I’ve been eating out quite a lot recently and something really annoying has started to happen on menus across the land.
Warm asparagus salad with poached hens egg… Spiced aubergine pilaf with poached hens egg… Sweet potato and harrissa hash topped with a poached HENS EGG… “Oooh a poached hens egg, how exotic, I’ll have that please.” AGHHHHHH!
A hens egg is surely just an egg. News flash, chickens are hens, well female ones are and as we all know, only female chickens (i.e. hens) can lay eggs. Silently and pretentiously, the hens egg seems to have swept onto menus across the capital without anyone even noticing. Where have we all been?!
So next time you see it on the menu, ask for just a regular egg and see what happens. “Oh, is a hens egg just a regular egg? Then why doesn’t it just say that?” You utter politely before picking up your table and throwing it across the room. On that note lets move swiftly on to my salad Niçoise with boiled ‘hens’ egg (okay I’ll stop it now).

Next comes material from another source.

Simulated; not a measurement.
{"series": "abstraction by a radical, as the face changes (reaction: H(g) + Br* → HBr(g); crystal: Ge; cover of the other sites: Br; at a surface Ge atom)", "what_changes": "the face", "about": "These values are gathered from the members' own records, and the series may have further members that aren't given here. A pair of members is compared in the methods that have both. The methods disagree on it if two put it in opposite orders, each by more than any stated margin, and it's otherwise too close to tell if one is within that margin. Signs are counted likewise. A percentage is null where the mean size is within the margin. Agreement between methods doesn't show that they're right.", "quantities": [{"quantity": "the largest rise on the whole way from the reactants to the products, any desorption included, in eV", "methods_and_checks": ["Plane-wave PAW DFT on slabs in the DFT code, with no zero-point terms. A learned potential proposed the structures, r²SCAN+rVV10 converged them, and any other method is a single point on those. This sort of step missed our check against measurements. Against 3 measured activation energies for an H atom to take hydrogen from silicon or diamond, with zero-point terms added and the lowest of our mechanisms for each, r²SCAN+rVV10 was off by 0.15 eV on average (131% of their mean size), and too low in each. Most of that error is diamond's, as silicon has almost no barrier. RPBE has no dispersion term, so can put a state that dispersion binds, as it does a large adsorbed molecule, far too high. The methods' agreement is therefore also counted without it. A value “on a cluster” is a hybrid's on the slab, corrected to the named method on a cluster that is cut from it, and so isn't independent of that hybrid's."], "members": [{"member": "(001)-2×1", "note": "No saddle was found.", "r²SCAN+rVV10": 0.32, "CCSD(T) on a cluster": 0.32, "HSE06-D3(BJ)": 0.38, "rev-vdW-DF2": 0.34, "RPBE": 0.09, "ωB97M-V on a cluster": 0.34}, {"member": "(111)", "note": "No saddle was found.", "r²SCAN+rVV10": 0.36, "CCSD(T) on a cluster": 0.36, "HSE06-D3(BJ)": 0.42, "rev-vdW-DF2": 0.36, "RPBE": 0.07, "ωB97M-V on a cluster": 0.38}], "agreement": {"margin": 0.03, "all methods but CCSD(T) on a cluster and RPBE and ωB97M-V on a cluster": {"on_each_member's_sign": {"agree": 2, "disagree": 0}, "on_each_pair's_order": {"agree": 0, "disagree": 0, "too_close_to_tell": 1}}, "all methods": {"on_each_member's_sign": {"agree": 2, "disagree": 0}, "on_each_pair's_order": {"agree": 0, "disagree": 0, "too_close_to_tell": 1}}, "HSE06-D3(BJ) against r²SCAN+rVV10": {"on_each_member's_sign": {"agree": 2, "disagree": 0}, "on_each_pair's_order": {"agree": 1, "disagree": 0}, "mean_difference": 0.06, "mean_absolute_difference_as_percent_of_the_mean_size": 17.6, "mean_absolute_difference_in_changes_between_members_as_percent_of_their_mean_size": 0.0}, "rev-vdW-DF2 against r²SCAN+rVV10": {"on_each_member's_sign": {"agree": 2, "disagree": 0}, "on_each_pair's_order": {"agree": 0, "disagree": 0, "too_close_to_tell": 1}, "mean_difference": 0.01, "mean_absolute_difference_as_percent_of_the_mean_size": 2.9, "mean_absolute_difference_in_changes_between_members_as_percent_of_their_mean_size": 50.0}, "CCSD(T) on a cluster against r²SCAN+rVV10": {"on_each_member's_sign": {"agree": 2, "disagree": 0}, "on_each_pair's_order": {"agree": 1, "disagree": 0}, "mean_difference": 0.0, "mean_absolute_difference_as_percent_of_the_mean_size": 0.0, "mean_absolute_difference_in_changes_between_members_as_percent_of_their_mean_size": 0.0}, "RPBE against r²SCAN+rVV10": {"on_each_member's_sign": {"agree": 2, "disagree": 0}, "on_each_pair's_order": {"agree": 0, "disagree": 0, "too_close_to_tell": 1}, "mean_difference": -0.26, "mean_absolute_difference_as_percent_of_the_mean_size": 76.5, "mean_absolute_difference_in_changes_between_members_as_percent_of_their_mean_size": 150.0}, "ωB97M-V on a cluster against r²SCAN+rVV10": {"on_each_member's_sign": {"agree": 2, "disagree": 0}, "on_each_pair's_order": {"agree": 1, "disagree": 0}, "mean_difference": 0.02, "mean_absolute_difference_as_percent_of_the_mean_size": 5.9, "mean_absolute_difference_in_changes_between_members_as_percent_of_their_mean_size": 0.0}}}, {"quantity": "the adsorption energy, in eV", "methods_and_checks": ["Plane-wave PAW DFT on slabs in the DFT code, with no zero-point terms. A learned potential proposed the structures, r²SCAN+rVV10 converged them, and any other method is a single point on those. This sort of step missed our check against measurements. Against 3 measured activation energies for an H atom to take hydrogen from silicon or diamond, with zero-point terms added and the lowest of our mechanisms for each, r²SCAN+rVV10 was off by 0.15 eV on average (131% of their mean size), and too low in each. Most of that error is diamond's, as silicon has almost no barrier. RPBE has no dispersion term, so can put a state that dispersion binds, as it does a large adsorbed molecule, far too high. The methods' agreement is therefore also counted without it. A value “on a cluster” is a hybrid's on the slab, corrected to the named method on a cluster that is cut from it, and so isn't independent of that hybrid's."], "members": [{"member": "(001)-2×1", "r²SCAN+rVV10": -0.1, "CCSD(T) on a cluster": -0.03, "HSE06-D3(BJ)": -0.03, "rev-vdW-DF2": -0.09, "RPBE": 0.09, "ωB97M-V on a cluster": 0.01}, {"member": "(111)", "r²SCAN+rVV10": -0.08, "CCSD(T) on a cluster": -0.01, "HSE06-D3(BJ)": -0.02, "rev-vdW-DF2": -0.08, "RPBE": 0.07, "ωB97M-V on a cluster": 0.03}], "agreement": {"margin": 0.03, "all methods but CCSD(T) on a cluster and RPBE and ωB97M-V on a cluster": {"on_each_member's_sign": {"agree": 0, "disagree": 0, "too_close_to_tell": 2}, "on_each_pair's_order": {"agree": 0, "disagree": 0, "too_close_to_tell": 1}}, "all methods": {"on_each_member's_sign": {"agree": 0, "disagree": 2}, "on_each_pair's_order": {"agree": 0, "disagree": 0, "too_close_to_tell": 1}}, "HSE06-D3(BJ) against r²SCAN+rVV10": {"on_each_member's_sign": {"agree": 0, "disagree": 0, "too_close_to_tell": 2}, "on_each_pair's_order": {"agree": 0, "disagree": 0, "too_close_to_tell": 1}, "mean_difference": 0.065, "mean_absolute_difference_as_percent_of_the_mean_size": 72.2, "mean_absolute_difference_in_changes_between_members_as_percent_of_their_mean_size": null}, "rev-vdW-DF2 against r²SCAN+rVV10": {"on_each_member's_sign": {"agree": 2, "disagree": 0}, "on_each_pair's_order": {"agree": 0, "disagree": 0, "too_close_to_tell": 1}, "mean_difference": 0.005, "mean_absolute_difference_as_percent_of_the_mean_size": 5.6, "mean_absolute_difference_in_changes_between_members_as_percent_of_their_mean_size": null}, "CCSD(T) on a cluster against r²SCAN+rVV10": {"on_each_member's_sign": {"agree": 0, "disagree": 0, "too_close_to_tell": 2}, "on_each_pair's_order": {"agree": 0, "disagree": 0, "too_close_to_tell": 1}, "mean_difference": 0.07, "mean_absolute_difference_as_percent_of_the_mean_size": 77.8, "mean_absolute_difference_in_changes_between_members_as_percent_of_their_mean_size": null}, "RPBE against r²SCAN+rVV10": {"on_each_member's_sign": {"agree": 0, "disagree": 2}, "on_each_pair's_order": {"agree": 0, "disagree": 0, "too_close_to_tell": 1}, "mean_difference": 0.17, "mean_absolute_difference_as_percent_of_the_mean_size": 188.9, "mean_absolute_difference_in_changes_between_members_as_percent_of_their_mean_size": null}, "ωB97M-V on a cluster against r²SCAN+rVV10": {"on_each_member's_sign": {"agree": 0, "disagree": 0, "too_close_to_tell": 2}, "on_each_pair's_order": {"agree": 0, "disagree": 0, "too_close_to_tell": 1}, "mean_difference": 0.11, "mean_absolute_difference_as_percent_of_the_mean_size": 122.2, "mean_absolute_difference_in_changes_between_members_as_percent_of_their_mean_size": null}}}, {"quantity": "the reaction energy, in eV", "methods_and_checks": ["Plane-wave PAW DFT on slabs in the DFT code, with no zero-point terms. A learned potential proposed the structures, r²SCAN+rVV10 converged them, and any other method is a single point on those. This sort of step missed our check against measurements. Against 3 measured activation energies for an H atom to take hydrogen from silicon or diamond, with zero-point terms added and the lowest of our mechanisms for each, r²SCAN+rVV10 was off by 0.15 eV on average (131% of their mean size), and too low in each. Most of that error is diamond's, as silicon has almost no barrier. RPBE has no dispersion term, so can put a state that dispersion binds, as it does a large adsorbed molecule, far too high. The methods' agreement is therefore also counted without it. A value “on a cluster” is a hybrid's on the slab, corrected to the named method on a cluster that is cut from it, and so isn't independent of that hybrid's."], "members": [{"member": "(001)-2×1", "r²SCAN+rVV10": -0.75, "CCSD(T) on a cluster": -0.7, "HSE06-D3(BJ)": -0.62, "rev-vdW-DF2": -0.95, "RPBE": -1.22, "ωB97M-V on a cluster": -0.72}, {"member": "(111)", "r²SCAN+rVV10": -0.78, "CCSD(T) on a cluster": -0.72, "HSE06-D3(BJ)": -0.65, "rev-vdW-DF2": -0.99, "RPBE": -1.34, "ωB97M-V on a cluster": -0.74}], "agreement": {"margin": 0.03, "all methods but CCSD(T) on a cluster and RPBE and ωB97M-V on a cluster": {"on_each_member's_sign": {"agree": 2, "disagree": 0}, "on_each_pair's_order": {"agree": 0, "disagree": 0, "too_close_to_tell": 1}}, "all methods": {"on_each_member's_sign": {"agree": 2, "disagree": 0}, "on_each_pair's_order": {"agree": 0, "disagree": 0, "too_close_to_tell": 1}}, "HSE06-D3(BJ) against r²SCAN+rVV10": {"on_each_member's_sign": {"agree": 2, "disagree": 0}, "on_each_pair's_order": {"agree": 0, "disagree": 0, "too_close_to_tell": 1}, "mean_difference": 0.13, "mean_absolute_difference_as_percent_of_the_mean_size": 17.0, "mean_absolute_difference_in_changes_between_members_as_percent_of_their_mean_size": 0.0}, "rev-vdW-DF2 against r²SCAN+rVV10": {"on_each_member's_sign": {"agree": 2, "disagree": 0}, "on_each_pair's_order": {"agree": 0, "disagree": 0, "too_close_to_tell": 1}, "mean_difference": -0.205, "mean_absolute_difference_as_percent_of_the_mean_size": 26.8, "mean_absolute_difference_in_changes_between_members_as_percent_of_their_mean_size": 33.3}, "CCSD(T) on a cluster against r²SCAN+rVV10": {"on_each_member's_sign": {"agree": 2, "disagree": 0}, "on_each_pair's_order": {"agree": 0, "disagree": 0, "too_close_to_tell": 1}, "mean_difference": 0.055, "mean_absolute_difference_as_percent_of_the_mean_size": 7.2, "mean_absolute_difference_in_changes_between_members_as_percent_of_their_mean_size": 33.3}, "RPBE against r²SCAN+rVV10": {"on_each_member's_sign": {"agree": 2, "disagree": 0}, "on_each_pair's_order": {"agree": 0, "disagree": 0, "too_close_to_tell": 1}, "mean_difference": -0.515, "mean_absolute_difference_as_percent_of_the_mean_size": 67.3, "mean_absolute_difference_in_changes_between_members_as_percent_of_their_mean_size": 300.0}, "ωB97M-V on a cluster against r²SCAN+rVV10": {"on_each_member's_sign": {"agree": 2, "disagree": 0}, "on_each_pair's_order": {"agree": 0, "disagree": 0, "too_close_to_tell": 1}, "mean_difference": 0.035, "mean_absolute_difference_as_percent_of_the_mean_size": 4.6, "mean_absolute_difference_in_changes_between_members_as_percent_of_their_mean_size": 33.3}}}]}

Salad Niçoise originated in the French city of Nice and is traditionally made up of a mixture of Niçoise olives, anchovies, tomatoes and hard boiled eggs. I was surprised to learn that a traditional Niçoise salad doesn’t include tuna, french beans or even potatoes but I guess every recipes it subject to interpretation. However, I’ve included french beans and potatoes in mine because it’s just not a Niçoise salad without them in my opinion. I’ve also substituted the anchovies for a tangy black olive and lemon dressing to give it the salty zing without the fish. Bon appétit.
Veggie Salad Niçoise
Serves a generous 2 / Takes 30 – 35 mins total
You’ll need: A pestle and mortar
1 cos lettuce
1 handful of pitted black olives
100g French beans
300g new potatoes/Jersey royals
4 ripe tomatoes cut into eights
1/4 cucumber, peeled and chopped
Handful of basil torn
Juice of half a lemon
Salt and pepper
Small handful of basil leaves
60g black olives
Juice of half a lemon
1 medium garlic clove, peeled
1 Tbs olive oil
1 tsp red wine vinegar or balsamic vinegar
Salt and pepper
1. Start by putting 3 eggs in a small saucepan and cover with boiling water. Boil for seven minutes. Once boiled drain and cover in cold water and put to one side.
2. Cut the larger new potatoes in half but leave the small ones whole. Put in a large saucepan and cover with boiling water and season the water with salt. Bring to the boil and simmer for 15 minutes.
3. Meanwhile, make your dressing by putting 60g of pitted black olives in your pestle and mortar along with a peeled garlic clove, a tablespoon of extra virgin olive oil, a teaspoon of red wine vinegar, small handful of basil leaves, the juice of half a lemon and season with salt and pepper. Being careful not to splash yourself too much, bash it all together until you have a rough paste.
4. Cut your tomatoes into eights and peel and chop your cucumber. Put in a large bowl along with a handful of torn basil, a handful of pitted black olives and season with salt and pepper.
5. By now your potatoes should be cooked but don’t remove them from the heat just yet. Add the trimmed french beans to the pan and cook for a further 5 minutes. Drain the potatoes and beans and cover in a stream of cold water to prevent them from cooking further. Leave to drain.
6. Line a large salad bowl with cos lettuce and peel your eggs. Slice into quarters and put to one side. Tip the warm potatoes and the beans into the bowl along with the rest of the salad mixture and top with the dressing. Give it a good stir and tip the whole lot on top of the lettuce.
7. Place the sliced eggs on top, squeeze over the other half of the lemon, drizzle with extra virgin olive oil and season with salt and pepper.